The City Council gives the association $30,000 of taxpayer money every year — public money to a private merchants’ association. On top of that, the council is ignoring the public will and imposing a streetscape project that the majority of corridor residents don’t want.

There are three ways for the public majority to get the City Council and staff to do what we want: 1) a winning ballot proposition, 2) a winning lawsuit, 3) an uprising so massive it threatens council members’ reelection. Each of the three takes big energy, big money and lots of time. The council and staff know that. They know they can play a long game and in the end do pretty much whatever they want.

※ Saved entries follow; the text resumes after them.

Relaxed surfaces of Nd2Fe15Co2 (R-3m)

Miller indices refer to the conventional cell with roughly a = 8.7 Å, c = 12.6 Å. A slab's termination, or an adsorbate's site, needn't be the most stable one. Unless it was free, the lattice is the bulk crystal's, which may come from another functional.

A (10-11) slab (8 Co, 60 Fe and 8 Nd atoms, net moment 175.4 μB), relaxed in r2SCAN:
76
Lattice="8.5818 0 0 0 9.7306 0 0 0 28.3129" pbc="T T F"
Fe 4.291 5.408 7.81
Nd 4.291 2.376 8.718
Nd 0 7.123 8.686
Fe 2.217 4.722 8.854
Fe 6.365 4.722 8.854
Fe 2.03 9.477 8.895
Fe 6.552 9.477 8.895
Fe 1.167 2.163 9.147
Fe 7.415 2.163 9.147
Fe 3.088 7.04 9.16
Fe 5.494 7.04 9.16
Fe 0 4.229 9.988
Fe 4.291 9.129 9.952
Co 0 0.04 10.321
Co 4.291 4.929 10.399
Fe 2.538 1.11 10.917
Fe 6.044 1.11 10.917
Fe 2.116 3.52 10.956
Fe 6.465 3.52 10.956
Fe 1.722 5.966 10.96
Fe 6.86 5.966 10.96
Fe 2.179 8.372 10.968
Fe 6.403 8.372 10.968
Co 0 2.036 11.586
Co 4.291 6.92 11.589
Fe 4.291 2.814 11.889
Fe 0 7.709 11.897
Fe 3.033 4.855 12.8
Fe 5.549 4.855 12.8
Fe 1.256 9.719 12.788
Fe 7.325 9.719 12.788
Fe 2.104 2.357 13.117
Fe 6.478 2.357 13.117
Fe 2.168 7.23 13.142
Fe 6.414 7.23 13.142
Nd 4.291 9.618 13.142
Nd 0 4.747 13.157
Fe 0 1.615 14.159
Fe 4.291 6.493 14.153
Fe 2.123 0.878 15.171
Fe 6.459 0.878 15.171
Nd 4.291 3.362 15.156
Fe 2.187 5.751 15.196
Fe 6.395 5.751 15.196
Nd 0 8.221 15.171
Fe 1.258 3.253 15.513
Fe 7.324 3.253 15.513
Fe 3.034 8.12 15.525
Fe 5.547 8.12 15.525
Fe 4.291 0.399 16.416
Fe 0 5.295 16.424
Co 0 1.188 16.723
Co 4.291 6.073 16.727
Fe 2.112 9.467 17.345
Fe 6.47 9.467 17.345
Fe 2.569 2.142 17.353
Fe 6.013 2.142 17.353
Fe 2.174 4.588 17.357
Fe 6.407 4.588 17.357
Fe 1.753 6.998 17.396
Fe 6.828 6.998 17.396
Co 0 3.18 17.914
Co 4.291 8.068 17.992
Fe 4.291 3.88 18.325
Fe 0 8.71 18.361
Fe 1.203 1.069 19.153
Fe 7.378 1.069 19.153
Fe 3.124 5.946 19.166
Fe 5.458 5.946 19.166
Fe 2.261 8.362 19.418
Fe 6.321 8.362 19.418
Fe 2.074 3.386 19.459
Fe 6.508 3.386 19.459
Nd 4.291 0.985 19.627
Nd 0 5.732 19.595
Fe 0 2.7 20.503

A (10-11) slab (4 Co, 30 Fe and 4 Nd atoms, net moment 87.6 μB), relaxed in r2SCAN with the first 13 atoms held:
38
Lattice="6.4872 0 0 -0.8108 6.4363 0 0 0 27.29" pbc="T T F"
Co 4.926 1.377 11.55
Fe 0.726 5.081 11.933
Fe 0.844 0.924 12.823
Fe 4.866 5.483 12.823
Fe -0.371 3.136 13.124
Nd 2.919 3.147 13.134
Fe 2.518 6.412 13.124
Fe 5.271 1.073 14.156
Fe 0.726 2.169 15.189
Nd 0.325 5.434 15.179
Fe 3.615 5.445 15.189
Fe 3.21 1.222 15.489
Fe 4.866 3.098 15.489
Fe 6.102 0.339 7.826
Nd 1.086 4.764 8.676
Fe 1.512 1.459 8.842
Fe 4.418 4.753 8.842
Fe 4.069 0.548 9.15
Fe 5.642 2.33 9.15
Fe 3.269 2.838 10.007
Co 6.44 0.041 10.392
Fe 2.43 0.726 10.953
Fe 0.845 2.63 10.951
Fe 5.259 3.935 10.953
Fe 3.173 5.269 10.951
Fe 2.533 3.487 16.42
Co 5.582 0.798 16.716
Fe 1.597 1.401 17.337
Fe 4.486 4.676 17.337
Fe 0.081 3.321 17.373
Fe 2.392 5.941 17.373
Co 4.097 2.108 17.972
Fe -0.072 5.784 18.343
Fe -0.012 1.592 19.171
Fe 4.095 6.249 19.171
Fe 2.556 0.763 19.395
Fe 5.238 3.805 19.395
Nd 2.128 3.844 19.581

A (11-20) slab (6 Co, 45 Fe and 6 Nd atoms, net moment 131 μB), relaxed in r2SCAN with the first 19 atoms held:
57
Lattice="6.4872 0 0 1.6215 9.5946 0 0 0 27.1414" pbc="T T F"
Fe 2.466 3.398 12.051
Fe 5.643 6.196 12.051
Fe 0 0 12.588
Fe 0.405 2.399 12.945
Fe 4.951 3.904 12.906
Fe 3.158 5.69 12.906
Fe 1.216 7.196 12.945
Fe 2.347 0.893 12.984
Fe 5.761 8.702 12.984
Fe 0.811 4.797 13.302
Fe 4.832 1.399 13.839
Fe 3.277 8.196 13.839
Fe 3.244 0 15.091
Co 0.75 0.888 15.091
Fe 6.047 3.248 15.091
Nd 2.758 3.263 15.091
Fe 2.061 6.346 15.091
Nd 5.351 6.332 15.091
Co 7.358 8.707 15.091
Fe 4.753 1.324 7.796
Fe 3.356 8.271 7.796
Fe 0.811 4.797 8.308
Fe 2.338 0.902 8.674
Fe 4.861 3.839 8.693
Fe 3.248 5.756 8.693
Fe 5.771 8.693 8.674
Fe 6.733 2.421 8.758
Fe 1.375 7.173 8.758
Fe 0 0 9.046
Fe 2.393 3.438 9.505
Fe 5.716 6.156 9.505
Nd 4.502 1.52 10.805
Fe 1.256 1.56 10.794
Co 6.521 3.918 10.841
Fe 4.054 4.797 10.777
Co 1.588 5.677 10.841
Fe 6.853 8.034 10.794
Nd 3.606 8.075 10.805
Fe 4.819 1.397 16.369
Fe 3.29 8.197 16.369
Fe 0.811 4.797 16.755
Fe 0.433 2.379 17.168
Fe 7.676 7.216 17.168
Fe 2.393 0.885 17.283
Fe 4.91 3.862 17.267
Fe 3.199 5.732 17.267
Fe 5.716 8.709 17.283
Fe 0 0 17.551
Fe 2.53 3.417 18.185
Fe 5.579 6.178 18.185
Co 6.509 3.938 18.981
Co 1.599 5.657 18.981
Fe 1.234 1.727 19.306
Fe 6.875 7.868 19.306
Nd 4.641 1.518 19.406
Nd 3.468 8.077 19.406
Fe 4.054 4.797 19.478

A (11-23) slab (8 Co, 60 Fe and 8 Nd atoms, net moment 174.6 μB), relaxed in r2SCAN with the first 27 atoms held:
76
Lattice="6.4872 0 0 -0.8108 13.7375 0 0 0 28.0061" pbc="T T F"
Fe 1.536 3.41 12.404
Nd 1.136 10.253 12.444
Fe 2.433 5.696 12.505
Fe 4.426 10.258 12.458
Fe 5.271 12.565 12.505
Fe 0.44 1.134 12.552
Nd 3.729 1.139 12.565
Fe 3.329 7.982 12.606
Co 4.926 6.006 13.337
Fe 5.676 3.351 13.379
Fe 0.844 7.357 13.379
Fe 3.21 12.076 13.754
Fe 0.726 13.054 13.929
Fe 5.271 8.544 14.003
Fe 3.329 4.034 14.077
Fe 0.844 5.012 14.252
Fe 5.676 -0.001 14.628
Fe 3.21 9.731 14.628
Co 5.616 11.082 14.669
Nd 1.136 2.211 15.441
Fe 0.726 9.106 15.4
Fe 4.426 2.216 15.454
Fe 5.271 4.523 15.501
Fe -0.371 6.83 15.549
Fe 1.622 11.392 15.501
Nd 2.919 6.836 15.562
Fe 2.518 13.678 15.603
Fe 5.131 0.581 7.925
Fe 2.331 1.467 8.035
Fe 0.009 2.288 8.671
Fe 4.188 12.101 8.725
Co 0.029 13.495 8.865
Nd 1.935 4.669 9.397
Fe 1.457 11.534 9.392
Fe 5.223 4.541 9.519
Fe 6.071 6.815 9.511
Fe 3.363 0.007 9.579
Fe 4.159 2.288 9.587
Nd 3.516 9.092 9.585
Fe 0.238 9.217 9.724
Fe 1.727 1.756 10.43
Fe 5.69 11.397 10.357
Co 5.822 0.336 10.464
Fe 4.072 6.355 10.846
Fe 6.085 2.851 11.008
Fe 1.49 7.362 10.954
Fe 3.334 12.015 11.06
Fe 0.879 13.071 11.293
Fe 3.969 3.997 11.611
Fe 5.65 8.051 11.603
Co -0.051 5.36 11.679
Co 4.105 11.716 16.334
Fe 4.886 9.032 16.405
Fe 0.084 13.083 16.405
Fe 3.191 4.016 16.709
Fe 0.735 5.033 16.893
Fe 5.272 0.51 17.005
Fe 2.57 9.73 17.064
Fe -0.009 10.704 17.172
Fe 3.173 1.616 17.608
Co 5.561 3.038 17.557
Fe 4.904 5.69 17.631
Fe 3.837 7.807 18.319
Fe 0.719 1.06 18.43
Fe 1.549 3.333 18.433
Fe 2.521 5.626 18.508
Nd 0.526 7.982 18.524
Fe 4.484 10.206 18.54
Fe 5.294 12.519 18.459
Nd 2.117 12.406 18.611
Co 4.058 3.652 19.193
Fe 4.865 1.028 19.348
Fe 0.053 4.998 19.3
Fe 2.559 1.898 19.996
Fe 4.387 5.953 19.982
Fe 6.196 2.778 20.077

A (01-12) slab (6 Co, 45 Fe and 6 Nd atoms, net moment 129.9 μB), relaxed in r2SCAN with the first 19 atoms held:
57
Lattice="6.4872 0 0 0 8.5818 0 0 0 29.0621" pbc="T T F"
Fe 5.271 2.145 12.557
Fe 5.271 6.436 12.557
Nd 2.919 4.291 13.422
Fe 6.116 4.291 13.407
Fe 3.21 1.251 13.557
Fe 3.21 7.331 13.557
Co 5.616 0 14.068
Fe 0.726 2.107 14.063
Fe 0.726 6.475 14.063
Fe 1.622 0 14.956
Fe 4.866 2.502 14.956
Fe 4.866 6.079 14.956
Co 4.115 0 15.844
Fe 2.518 2.107 15.849
Fe 2.518 6.475 15.849
Fe 0.034 1.251 16.355
Fe 0.034 7.331 16.355
Nd 0.325 4.291 16.49
Fe 3.615 4.291 16.505
Fe 6.185 2.417 7.84
Fe 6.185 6.165 7.84
Nd 3.523 0 8.536
Fe 0.204 0 8.749
Fe 4.039 3.084 8.838
Fe 4.039 5.498 8.838
Fe 1.522 2.14 9.333
Co 6.444 4.291 9.309
Fe 1.522 6.442 9.333
Fe 5.641 1.774 10.124
Fe 5.641 6.807 10.124
Fe 2.404 4.291 10.179
Fe 3.326 2.183 11.056
Co 4.953 4.291 11.103
Fe 3.326 6.399 11.056
Fe 4.422 0 11.635
Fe 0.838 3.031 11.575
Fe 0.838 5.551 11.575
Nd 1.139 0 11.705
Fe 4.465 2.131 17.363
Fe 4.465 6.451 17.363
Nd 2.125 0 18.227
Fe 5.327 0 18.271
Fe 2.37 3.027 18.317
Fe 2.37 5.555 18.317
Co 4.724 4.291 18.756
Fe 6.401 2.157 18.914
Fe 6.401 6.424 18.914
Fe 0.736 4.291 19.699
Fe 4.062 1.809 19.802
Fe 4.062 6.773 19.802
Co 3.273 4.291 20.497
Fe 1.807 2.26 20.631
Fe 1.807 6.322 20.631
Fe 3.033 0 21.12
Fe 5.535 3.096 21.061
Fe 5.535 5.486 21.061
Nd 6.273 0 21.215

Doug Fiske lives west of the 101 in Leucadia.

1 comment

Y. du Bois March 31, 2018 at 12:46 pm

Agree with Mr. Fiske’s opposition to the streetscape, and reasons. My family have been Leucadia (hill) residents since 1950 and 1953 (I was 7). How do RCP and the 101 businesses plan on getting deliveries from semis who will not be able to negotiate these ridiculously small roundabouts? How will a hook-and-ladder be able to negotiate a roundabout or even arrive on time for a fire? What do the Federal highway folks think about narrowing, obstructing and restricting access? Does the city need permission or have the legal authority to essentially decommission a highway? Does the City Council know what, if any, rules for driving the DMV has or if in fact there is any warning signage before a traffic circle? I believe the DMV has neither. A truck driver friend says the plan is completely impractical and unworkable, just from a trucker’s experience, and will cause all kinds of problems with access up and down the coast, and feeder streets. If a truck has a breakdown or does not know ahead that access has changed with the streetscape, enters a narrow one lane and finds a traffic circle, and becomes stuck, what a nightmare – no place to back, turn around, park. The whole plan needs to be redesigned, and the specifics and opposition put on the ballot. I hope the Coastal Commission has some interest and authority to send it back to the drawing board.